The Washington Post’s editorial cartoonist has quit.
Pulitzer Prize-winner Ann Telnaes made the announcement in an online post on Friday.
Telnaes said she made the decision after the newspaper killed a cartoon poking fun at Post owner Jeff Bezos and other media and tech figures kneeling before President-elect Trump, some with bags of money.
“I have had editorial feedback and productive conversations — and some differences — about cartoons I have submitted for publication,” Telnaes wrote, “but in all that time I’ve never had a cartoon killed because of who or what I chose to aim my pen at. Until now.”
The Post’s editorial page editor, David Shipley, said he disagrees with Telnaes’ interpretation of events.
In a statement emailed to WTOP on Saturday, Shipley said that his decision not to run the cartoon was based on having already run opinion columns on the same topic.

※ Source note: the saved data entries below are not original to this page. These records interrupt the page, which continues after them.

DFT-r2SCAN gives CsAuSe3 [C2/c] an E_form of -0.6 eV/atom.
r2SCAN+SOC gives tetragonal CaAg2As2 [I4/mmm] an electronic density of states near the Fermi level (within about 0.2 eV) of 0.370 states/eV per atom.
DFT-PBEsol gives tetragonal Cs2SCl4Br2 [I4/mmm] a bulk modulus of 12 GPa.
DFT-HSE06 gives monoclinic Au4AgIn [C2/m] an electronic density of states near the Fermi level (within about 0.2 eV) of 0.267 states/eV per atom, a Voigt–Reuss–Hill shear modulus of 22.70 GPa, an aggregate Young's modulus Y (VRH) of 64.07 GPa, a Voigt-Reuss-Hill Poisson ratio ν_VRH of 0.411, a vL (polycrystal) of 3.127 km s⁻¹ and a vt (polycrystal) of 1.214 km s⁻¹.
DFT-r2SCAN predicts that cubic ScHfRuFe [F-43m] has a cell volume per atom of 16 A^3/atom.
DFT-r2SCAN gives CsRbLi2Zn2S4 [C2] a mean bond length at the Rb site for 24-fold coordination of 3.907 angstrom and a mean bond length at the Cs site for 24-fold coordination of 3.907 angstrom.
DFT-HSE06 gives Ta3In3Al2 [P-62m] a wavenumber of the lowest-lying optical phonon at the Brillouin zone centre (negative if imaginary) of 60.34 1/cm.
DFT-r2SCAN gives rhombohedral SrPt4O8 [R-3m] (at the lattice parameters of SrNi4O8) a wavenumber of the lowest-lying optical phonon at the Brillouin zone centre (negative if imaginary) of -301.7 1/cm.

trigonal Pb3HfTi2O9 in P-3m1, #164, -2% biaxial strain in the (10-10) plane
functional: PBE
c lattice constant: 6.928 angstrom
theoretical density: 8.919 g/cm^3
mean distance to the closest neighbouring atom: 2.107 angstrom
smallest first-neighbour distance of hafnium: 2.069 angstrom
distance from Hf to its farthest first-shell neighbor: 2.078 angstrom
lattice strain perpendicular to the (10-10) planes: 1.324 %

First-principles data

At the r2SCAN+U level, Cs4TlPu3O12 in I4/mmm shows an average volume per atom of 18.2 Å3/atom. At the r²SCAN level, RbH3P2O6 in P-1 shows an electron effective mass m_e* at 14° to [11̄1] of 1.6 mₑ, a conduction-band effective mass at 23° from the a axis of 2.0 mₑ and an electron effective mass m_e* at 16° to [11̄1̄] of 8.8 mₑ. According to r²SCAN, α-Ca₂SiO₃(OH)₂ has a mean Bader charge on calcium atoms of 1.63 e, a mean Bader charge on hydrogen atoms of 0.60 e, a mean Bader charge on silicon atoms of 3.30 e and a mean Bader charge on oxygen atoms of -1.55 e. As measured, NiSbS (P213) has a band gap of 0 eV (metallic, no gap). At the r²SCAN level, NiSbS in Pmn21 shows a calculated band gap of 0.00 eV. According to r²SCAN, BaSr₂WN₄ in Pmn2₁ has a heat of formation of -1.12 eV atom⁻¹. At the r²SCAN level, ZrNiZn4 in Pmma shows a DOS at E_F of 0.47 per eV per atom. According to r²SCAN, KHC₄O₄Cl₂ in P1 has a shortest H–O distance of 1.06 angstrom, a shortest C–O distance of 1.22 angstrom, a NN C–C separation of 1.34 angstrom, a shortest C–Cl distance of 1.71 angstrom and a shortest K–O distance of 2.70 angstrom. When BeTe (F-43m) is measured, the density is 5.09 g/cm³ and the bulk modulus is 66.8 GPa. At the r²SCAN level, wurtzite BeTe in P6₃mc shows a shear modulus of elasticity of 42.4 GPa, a modulus of elasticity in tension of 103 GPa, a Poisson's ratio (μ) of 0.21, a theoretical density of 5.01 g cm⁻³, a K of 58.9 GPa and a universal anisotropy factor A_U of 0.18. According to r2SCAN+rVV10, Ba₂GdInSe₅ in Cmc2₁ has a shortest In–Se distance of 2.52 angstrom, a shortest Gd–Se distance of 2.78 angstrom and a shortest Ba–Se distance of 3.26 angstrom. According to r²SCAN, LaPd₃Al₂ in Cmcm has an interband part of Im ε(ω) at a photon energy of 3 eV of 11 and an interband part of Im ε(ω) at a photon energy of 5 eV of 7.0. At the r²SCAN level, CaLaC₄ in C2/m shows an absorption cross section per unit volume of a small sphere in water from 400 to 700 nm of 13 μm²/μm³ and an absorption cross section per unit volume of a small sphere in water from 700 to 1350 nm of 38 μm²/μm³. At the r²SCAN level, Fe₁₂GaSi₃ in R3̄m shows a Fe 3d projected DOS at the Fermi level (states/eV per Fe atom) of 0.79, a Ga 4s projected DOS at the Fermi level (states/eV per Ga atom) of 0.035, a Ga 4p projected DOS at the Fermi level (states/eV per Ga atom) of 0.23 and a Si 3p projected DOS at the Fermi level (states/eV per Si atom) of 0.22. At the r²SCAN level, 119Sn Mössbauer spectroscopy of CuMnSnS₄ in Imma shows a chemical isomer shift of tin relative to SnO₂ or CaSnO₃ of 1.26 mm/s, a Sn quadrupole splitting of 0.14 mm/s, a principal EFG component V_zz at the Sn site of -1.50 ×10²¹ V/m² and a (V_xx − V_yy)/V_zz at the Sn site of 0.73. According to r2SCAN+rVV10, C13H22B2N2Zn in P-1 has an elastic constant C45 of -0.2 GPa, an elastic constant C46 of 0.1 GPa and an elastic constant C56 of 0.5 GPa. According to HSE06, O1-NiO₂ in P3̄m1 has a calculated lowest direct bandgap of 2.73 eV and a calculated E_g (with SOC) of 2.49 eV. At the r2SCAN+U level, ZnNiGaO4 in C2/c shows an average electron effective mass of 1.10 mₑ.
Formula  Symmetry  Functional  Result
Mg5Al2Sb6  Pbam  r2SCAN+rVV10  3p-projected electron count per Al site in the occupied bands 2.0; 5s-projected electron count per Sb site in the occupied bands 1.7; mean energy of the filled antimony 5s states measured from the Fermi level -9.56 eV; 5p-projected electron count per Sb site in the occupied bands 4.3; mean energy of the filled antimony 5p states measured from the Fermi level -2.86 eV
Tl$_{2}$CdFeF$_{6}$  Immm  r2SCAN+U  mean atomic spin moment of iron including its induced spin density 4 μB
Calculated properties

Compound; Symmetry; Case; Functional; Result
HfGeTe4; No. 31; -; r2SCAN+rVV10; formation enthalpy -0.51 eV atom⁻¹
MgVB4; No. 47; NM calculation; r2SCAN meta-GGA; volume per atom 8.4 Å^3/atom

Calculated properties

ordered Ge0.3Si0.7 (Imm2, No. 44) by PET-OMat-S (machine-learned potential) => bulk modulus B0 77 GPa
CoNiSi4 (I41/amd), (110) surface, 3.8 Å film by DFT-PBEsol => electronic DOS in a window of about ±0.2 eV centered on the Fermi energy 0.500 states/eV per atom
AgBiBa6N2 (P-6m2) by DFT-PBEsol => V/N 32.4 Å3/atom
NbWS2Se2 (Cm, No. 8), isolated sheet, 2 layers thick by r2SCAN+D3(BJ) => cleavage energy Ecl 0.54 J m⁻²
MoCo2B4, (001) slab, ~12 Å thick, outermost Co replaced by Ru by WC => computed bandgap energy 0.00 eV
rock-salt BaO (Fm-3m, No. 225), neutral Ba vacancy, 32-atom supercell by PBE+D4 => total magnetic moment per cell 1.974 μ_B, largest atomic spin magnetic moment 0.208 μ_B
Mg2PCl (R3m, No. 160), substitutional Te impurity at the Cl site, substituted fraction x = 1/7 by PBE+D3 (remark: doubtful: it includes the strain energy of another functional's geometry) => energy of substitution 1.45 eV
TiRuSi (Pnma), (001) surface, 14.5 Å film by DFT-PBE => mean NN distance 2.463 Å, slab thickness between the outermost nuclei 13.01 Å, minimum nearest-neighbour distance 2.329 Å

First-principles data

PBEsol ΔSCF on r2SCAN geometries run on monoclinic HfO₂(010) sandwiched between TiN(001) electrodes with an excess of 3.7 O atoms/nm², Ti atom (bonded to 2 O at 1.88 to 2.03 Å and 5 N at 2.11 to 2.56 Å; bonded to the added O; 0.4 Å outside the electrode's outer plane) at interstitial O (1.7 Å into the monoclinic HfO2(010) from the electrode's outer plane) in a stack (remark: atoms' shifts narrowly missed their lab check; one small model of the interface; includes a wider rearrangement of the stack) finished: Ti 2p chemical shift relative to the same atom in the absence of the defect = 0.34 eV, initial-state component of the Ti 2p CLS vs. the same atom in the defect-free cell = 0.35 eV, final-state (screening) contribution to the Ti 2p binding energy shift relative to the same atom in the defect-free structure = -0.01 eV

Computed values

* Ta3Mo2CrN6 (P3m1), -0.5% biaxial strain in the (0001) plane: MACE-MPA-0 (machine-learned potential) volume 10.2 Å³ per atom
* orthorhombic Al2AsNO8 (P222): SevenNet-0+D3(BJ) (machine-learned potential) volume 14.5 Å³ per atom
* monoclinic Ag2AuSn (Pm): MACE-MPA-0 (machine-learned potential) volume 19.5 Å³ per atom
* tetragonal HfSnO4 (P-4m2): DFT-PBE volume 11.8 Å³ per atom
* orthorhombic NbWCN (Pmm2), (010) in-plane biaxial strain of -4.5%: DFT-r2SCAN volume 10.1 Å³ per atom
* orthorhombic Ni3Ag3Sn2 (Pmm2): DFT-PBE volume 16.2 Å³ per atom
* orthorhombic ordered Mg0.75Zn0.25Te (Cmmm): PET-OMAD-S (machine-learned potential) volume 25.0 Å³ per atom
* Pb4SnS5 (I4/mmm), at 8 GPa: SevenNet-0 (machine-learned potential) volume 23.6 Å³ per atom
* trigonal Bi2NbTe3 (P-3m1): DFT-PBEsol volume 28.2 Å³ per atom
* cubic sodium phosphide (Fm-3m): DFT-r2SCAN volume 20.8 Å³ per atom [experiment: Na3P (P63/mmc): volume 23.32 Å³/atom (165 K, diffraction)]
* monoclinic Hf2ZrTiO8 (Cm), +1.5% uniaxial strain parallel to [001]: DFT-PBEsol volume 13.3 Å³ per atom
* orthorhombic TaNb2N3 (Immm): DFT-PBE volume 10.8 Å³ per atom
* rhombohedral ordered Ge0.4Si0.6 (R3m), (0001) in-plane biaxial strain of +2%: GFN1-xTB (tight binding) volume 23.5 Å³ per atom
* trigonal CdZn2S3 (P3m1): PET-OMat-S+D3(BJ) (machine-learned potential) volume 21.3 Å³ per atom
* BaSrHf2O6 (Pmm2), at 3 GPa: DFT-r2SCAN volume 13.9 Å³ per atom
* tetragonal Sn4C3Ge (P-4m2): PBE+D3(BJ) volume 19.0 Å³ per atom
* trigonal ZrSnS2Se2 (P3m1), -1% uniaxial strain parallel to [1-100]: PBE+D3(BJ) volume 23.4 Å³ per atom
* tetragonal LiFe2ZnAs2 (P4mm), -1% uniaxial strain parallel to [001]: MACE-MPA-0 (machine-learned potential) volume 14.4 Å³ per atom
* WNb3 (Pmma): DFT-PBEsol volume 16.9 Å³ per atom
* orthorhombic Ru11Ir (Pmm2): DFT-r2SCAN volume 13.5 Å³ per atom
* TiSnS4 (P-3m1), +1.6% biaxial strain in the (0001) plane: PBE+D3(BJ) volume 20.9 Å³ per atom
* Ni6InAs (P4/mmm): MACE-MPA-0 (machine-learned potential) volume 12.3 Å³ per atom
* K2AgGaF6 (Fm-3m): DFT-PBEsol volume 15.4 Å³ per atom
* orthorhombic Hf3MoN2 (Imm2): DFT-PBE volume 14.8 Å³ per atom
* monoclinic HfZrMo2C4 (C2/m): MACE-MPA-0 (machine-learned potential) volume 11.4 Å³ per atom
* tetragonal In2AlSbAs2 (I-4m2): PET-MAD-S 1.6 (machine-learned potential) volume 28.4 Å³ per atom
* rhombohedral magnesium metasilicate (R3c), -1.6% uniaxial strain parallel to [1-100]: PBE+D3(BJ) volume 8.5 Å³ per atom [experiment: unstrained MgSiO3 (Pbca): volume 10.42 Å³/atom (diffraction)]
* rhombohedral AgAsSe2 (R-3m), at a pressure of 2 GPa: SevenNet-l3i5 (machine-learned potential) volume 21.3 Å³ per atom [experiment: AgAsSe2 (R-3m) at ambient pressure: volume 22.54 Å³/atom (diffraction)]
* orthorhombic ZrNbN2 (Amm2): DFT-PBEsol volume 11.0 Å³ per atom
* orthorhombic KBeN (Cmce): r²SCAN+D4 volume 13.4 Å³ per atom
* InGaAlN3 (Cm), -1% biaxial strain in the (001) plane: PET-OMat-S (machine-learned potential) volume 12.5 Å³ per atom
* FePt2Li (P4/mmm): DFT-PBEsol (remark: not the ground state) volume 13.2 Å³ per atom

Calculated properties

intermetallic NbNi$_{8}$, (100)-oriented film, about 11 Å thick ({110} on the underlying cubic axes), with Cu for the outermost Ni
functional: r2SCAN meta-GGA
density of states within about 0.2 eV of the Fermi energy: 0.778 states/eV per atom
DOS spin polarization near E$_{F}$: -50.66 %
maximum local spin moment: 0.483 μ_B

HfTaW2Si2 in Fmm2
functional: PET-MAD-S 1.6 (machine-learned potential)
ΔE$_{f}$: -0.40 eV atom⁻¹

tetragonal Hf$_{2}$FeIr$_{2}$CoGa$_{2}$ in P-4m2
functional: vdW-DF
density of states within about 0.4 eV of the Fermi energy: 0.394 states/eV per atom
DOS spin polarization near E$_{F}$: -2.22 %
maximum local spin moment: 0.949 μ_B

Ti4InN2S in P-6m2, Tl substituting for In, 1 in 4
functional: r2SCAN+D3(BJ)-ATM
density of states within about 0.4 eV of the Fermi energy: 0.482 states/eV per atom

orthorhombic intermetallic LaRhIn$_{2}$ in Cmcm, (001) face, 7.9 Å film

“My decision was guided by the fact that we had just published a column on the same topic as the cartoon and had already scheduled another column — this one a satire — for publication,” Shipley wrote. “The only bias was against repetition.”
Telnaes joined the Post in 2008.
She won the Pulitzer Prize for editorial cartooning in 2001 while with Tribune Media Service, and she was nominated twice more for her work with the Post.
Telnaes posted her announcement, which includes a draft of the disputed cartoon, on her Substack page.
WTOP’s Ana Golden contributed to this report.